PHNOM PENH - Cambodian staff at the cash-strapped war crimes trial of ex-Khmer Rouge leaders have threatened to strike over unpaid wages, an official said Thursday, after the UN chief warned the court could fold.
Proceedings against former regime leaders have been beset by cash shortages and delays, prompting United Nations' Secretary-General Ban Ki Moon on Wednesday to appeal for international donors to step in.
Some 250 Cambodian staff, including judges and prosecutors, have not been paid since June and around 100 of them have said they will strike from Sunday, court spokesman Neth Pheaktra told AFP.
They will stop work "from Sept 1 until a solution is found and they are paid their late salaries", he added.
The tribunal has been frequently short of cash since it was set up in 2006 to push for justice for the deaths of up to two million people under the hardline communist regime in the late 1970s.
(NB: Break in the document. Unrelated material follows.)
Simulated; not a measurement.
{"formula": "Rb2PbSi2O7", "space_group": "C2/c", "property": "effective masses", "method": {"name": "r²SCAN without spin–orbit coupling or phonons, as the bare bands' conductivity masses, averaged over each edge's carriers at 300 K", "program": "The DFT code and BoltzTraP2 26.3.1", "known_error": "In our tests against HSE06 with spin–orbit coupling, r²SCAN's mean masses were 8% off for the electrons of 12 semiconductors and 13% off for the holes of nine, which were mostly too light."}, "notes": ["A carrier's mass is the harmonic mean over directions.", "The distance to the next band is the least at one k-point, among the states within 0.1 eV of the edge.", "Spin–orbit coupling on its heavy atoms can change the masses markedly.", "The remaining notes are on the crystal's structure and ground state.", "The gap in r²SCAN is typically 20 to 30% too narrow, by our tests."], "values": {"electron_mass_mₑ": 0.79, "electron_masses_by_direction_mₑ": {"at 7° from a": 0.59, "along b": 0.9, "at 7° from the normal to the ab plane": 1.0}, "electron_density_of_states_mass_mₑ": 0.77, "effective_density_of_conduction_states_at_300_K_per_cm3": 1.7e+19, "conduction_bottom_at": "Γ", "distance_to_the_next_conduction_band_eV": 0.2, "hole_mass_mₑ": 2.5, "hole_masses_by_direction_mₑ": {"along a": 1.5, "along b": 2.1, "normal to the ab plane": 19}, "hole_density_of_states_mass_mₑ": 3.3, "effective_density_of_valence_states_at_300_K_per_cm3": 1.5e+20, "valence_top_at": "Γ", "distance_to_the_next_valence_band_eV": 0.0}, "structure": {"cell": {"a": 9.806, "b": 5.598, "c": 13.123, "beta": 105.83}, "sites": [["Rb", "8f", 0.153, 0.2104, 0.6788], ["Pb", "4c", 0.25, 0.25, 0], ["Si", "8f", 0.0331, 0.2764, 0.3748], ["O", "4e", 0, 0.1851, 0.25], ["O", "8f", 0.1131, 0.4663, 0.8782], ["O", "8f", 0.1254, 0.0703, 0.4462], ["O", "8f", 0.1243, 0.3129, 0.1083]], "relaxed_in": "r²SCAN", "starting_structure": "a guess, made by putting other elements into another crystal's structure, and relaxing or resizing it with learned potentials"}, "ground_state": {"method": "r²SCAN", "program": "dft", "energy_above_hull_meV_per_atom": 9, "magnetic_order": "none"}, "run_times": {"this_property": ["r²SCAN single point with band energies, 5 runs (24 atoms, 32 k-points): from 11 s (bands at 53 k-points) to 34 s (bands at 174 k-points) on 16 vCPUs (Intel Xeon), summing to 1.8 min.", "r²SCAN single point with band energies (24 atoms, 32 k-points, bands at 12 k-points): 20 s on 4 vCPUs (Intel Xeon).", "BoltzTraP2, band interpolation and Boltzmann transport (24 atoms, 9 bands, 380 irreducible k-points): 22 s on 4 vCPUs (Intel Xeon).", "Together these used 32 vCPU-minutes."]}}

The Cambodian side of the hybrid tribunal - whose top donors include Japan, the European Union and Australia - urgently needs around US$3 million (S$3.8 million) to cover costs for 2013, Mr Pheaktra said.
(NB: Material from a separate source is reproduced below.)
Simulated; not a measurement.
{"formula": "Ti2GaC", "space_group": "P6_3/mmc", "property": "vacancy", "of": {"defect": "C vacancy", "charge": 0}, "method": {"name": "r²SCAN supercell, relaxed in a fixed cell", "program": "dft", "known_error": "In 25 pure metals the vacancy's energy was 0.3 eV from the measured one on average and up to 1.1 eV off; no alloy or metallic compound was checked, and of magnetic compounds only two oxides, whose O vacancies were 0.3 and 0.9 eV too high."}, "notes": ["It is in a supercell of 96 atoms that repeats every 10.6 Å.", "In the compound the chemical potential of C is at most its element's, and wherever it is lower, the vacancy costs less by as much."], "structure": {"cell": {"a": 3.068, "c": 13.356}, "sites": [["Ti", "4f", "1/3", "2/3", 0.5855], ["Ga", "2c", "1/3", "2/3", 0.25], ["C", "2a", 0, 0, 0]], "relaxed_in": "r²SCAN", "starting_structure": "a calculated one from the Materials Project"}, "values": {"formation_energy_with_its_atom_put_in_its_element_eV": 3.4, "the_same_with_no_atom_moved_eV": 3.51, "element_as": "graphite (space group P6_3/mmc)", "change_of_net_moment_muB": 0.0}, "ground_state": {"method": "r²SCAN", "program": "dft", "energy_above_hull_meV_per_atom": 0, "magnetic_order": "none"}, "notes_on_the_results": {"notes": ["Relaxing moves the nearest atoms: 6 Ti by 0.05 Å outwards on average.", "A learned potential (PET-OMat) gave DFT its first guess, and found no other low minimum by pushing the atoms around this vacancy."]}, "run_times": {"this_property": ["The learned potential PET-OMat, relaxations of a supercell with a vacancy (95 atoms, 1 defect position): 30 s on 16 vCPUs (AMD EPYC).", "r²SCAN relaxation in a fixed cell, 2 runs (18 k-points, 4 steps): 2.8 min (95 atoms) and 7.0 min (96 atoms) on 16 vCPUs (AMD EPYC).", "r²SCAN single point, 4 runs (95 atoms): from 34 s (18 k-points) to 3.3 min (18 k-points, spin-polarised) on 16 vCPUs, summing to 9.8 min.", "r²SCAN single point, 2 runs (8 atoms): 4 s (216 k-points) and 13 s (2,160 k-points) on 4 vCPUs (Intel Xeon).", "Together these used 5.4 vCPU-hours.", "Its runs, timed or not, include those on the perfect crystal, but not any shared ones behind its element's energy."]}}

The gravity of the funding crunch prompted Mr Ban's intervention on Wednesday.
"The very survival of the court is now in question. Financial failure would be a tragedy for the people of Cambodia, who have waited so long for justice," Mr Ban said according to a UN statement.
"This Court has achieved important successes in prosecuting the brutal crimes committed by the Khmer Rouge regime. Yet, today, the Court is in crisis," he said, adding funds have "run dry".
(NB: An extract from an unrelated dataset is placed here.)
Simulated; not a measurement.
{"formula": "Sc2Hf5Zr5", "space_group": "C2/m", "property": "orbital make-up of the electronic states", "method": {"name": "r²SCAN, with Löwdin's projections of the states", "program": "our DFT code", "known_error": "In our tests on 61 crystals, our DFT code and VASP agreed within 0.05 eV on a centre and 1 point on a share nine times in ten, but another choice of orbitals often changes a share by 10 to 60% of itself, and typically moves a centre by 0.1 eV, or by 0.3 for an early metal's d and 0.7 for a metal's p."}, "notes": ["Our DFT code projects the states on free atoms' orbitals, made orthogonal by Löwdin's method, and our own script averages over energy, so counts and shares are approximate.", "A shell's centre is the mean energy of the middle 80% of its filled states, over all its element's atoms, and its marks are the means around their 10% and 90% points. Its count includes its share of the bonds, so a formally empty shell has one too.", "Energies are from the Fermi level, and states are counted down to −17 eV. A shell may have gaps between its marks, so its centre is a mean and needn't be a level. Weight in a distant band can pull a mark far out, and the centre too.", "Densities of states are of both spins, and are converged to about 5%, except beside narrow peaks and in dips. Those at the Fermi level are averaged over about 0.1 eV, so beside a steep edge they take in its tail.", "The rest of the states lies in shells that aren't named, such as most elements' outer s, or in no orbital, as between the atoms. Most metals' empty p shells aren't projected on, so their neighbours' counts and shares take in part of that weight.", "The d shell of Sc is wide enough to take in part of the neighbours' states, so its weight in the filled states and at the Fermi level can be too high.", "These states are calculated without spin–orbit coupling, which would split Hf 5d."], "structure": {"cell": {"a": 13.644, "b": 4.495, "c": 10.105, "beta": 116.82}, "sites": [["Sc", "4i", 0.0837, 0, 0.7495], ["Hf", "2a", 0, 0, 0], ["Hf", "4i", 0.17, 0, 0.501], ["Hf", "4i", 0.2473, 0, 0.2527], ["Zr", "2d", 0, 0.5, 0.5], ["Zr", "4i", 0.3337, 0, 0.9968], ["Zr", "4i", 0.4149, 0, 0.7498]], "relaxed_in": "r²SCAN", "starting_structure": "a calculated one from the Alexandria database"}, "values": {"filled_shells": {"Sc 3d": {"electrons_per_atom": 1.7, "centre_eV": -1.22, "lower_mark_eV": -2.7, "upper_mark_eV": -0.2}, "Hf 5d": {"electrons_per_atom": 3.0, "centre_eV": -1.44, "lower_mark_eV": -2.9, "upper_mark_eV": -0.3}, "Zr 4d": {"electrons_per_atom": 3.2, "centre_eV": -1.34, "lower_mark_eV": -2.9, "upper_mark_eV": -0.2}}, "states_at_the_fermi_level_per_eV_per_atom": 1.41, "mean_states_per_eV_per_atom_in_ranges_from_the_fermi_level": {"−1.5 to 0 eV": 1.2, "−0.3 to 0 eV": 1.38, "0 to 0.3 eV": 1.36, "0 to 1.5 eV": 1.25}, "shares_at_the_fermi_level_percent": {"Zr 4d": 39, "Hf 5d": 33, "Sc 3d": 12, "the rest": 17}, "states_at_the_fermi_level_per_eV_per_atom_of_its_element": {"Sc 3d": 0.99, "Hf 5d": 1.1, "Zr 4d": 1.31}}, "ground_state": {"method": "r²SCAN", "program": "our DFT code", "energy_above_hull_meV_per_atom": 97, "magnetic_order": "none"}, "notes_on_the_results": {"notes": ["Within 1.5 eV of the Fermi level the density of states, per eV and atom and averaged over about 0.1 eV, is highest (1.43) at +0.35 eV. Within 1.5 eV of the Fermi level it is lowest (0.95) at +1.35 eV."]}, "run_times": {"this_property": ["Our DFT code, r²SCAN single point with density of states (12 atoms, 9×9×9 k-mesh, 16×16×16 k-mesh for the density of states): 6.5 min on 16 vCPUs (Intel Xeon)."]}}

The court was forced to suspend proceedings for about two weeks in March after a strike over unpaid wages.
The trial has also been hit by a string of high-profile resignations amid allegations of political meddling, as well as concerns about slow progress due to the octogenarian defendants' ill health.
Regime co-founder Ieng Sary died in March at the age of 87, escaping a court judgement over his role in the regime's reign of terror, and adding to doubts about whether other top leaders would live to face verdicts.
Two defendants - Khmer Rouge "Brother Number Two" Nuon Chea, 87, and former head of state Khieu Samphan, 82, - are currently on trial for roles in the regime.
Both deny charges of war crimes, genocide and crimes against humanity.
Led by "Brother Number One" Pol Pot, who died in 1998, the Khmer Rouge wiped out nearly a quarter of Cambodia's population through starvation, overwork or execution in a bid to create an agrarian utopia during their 1975-79 rule.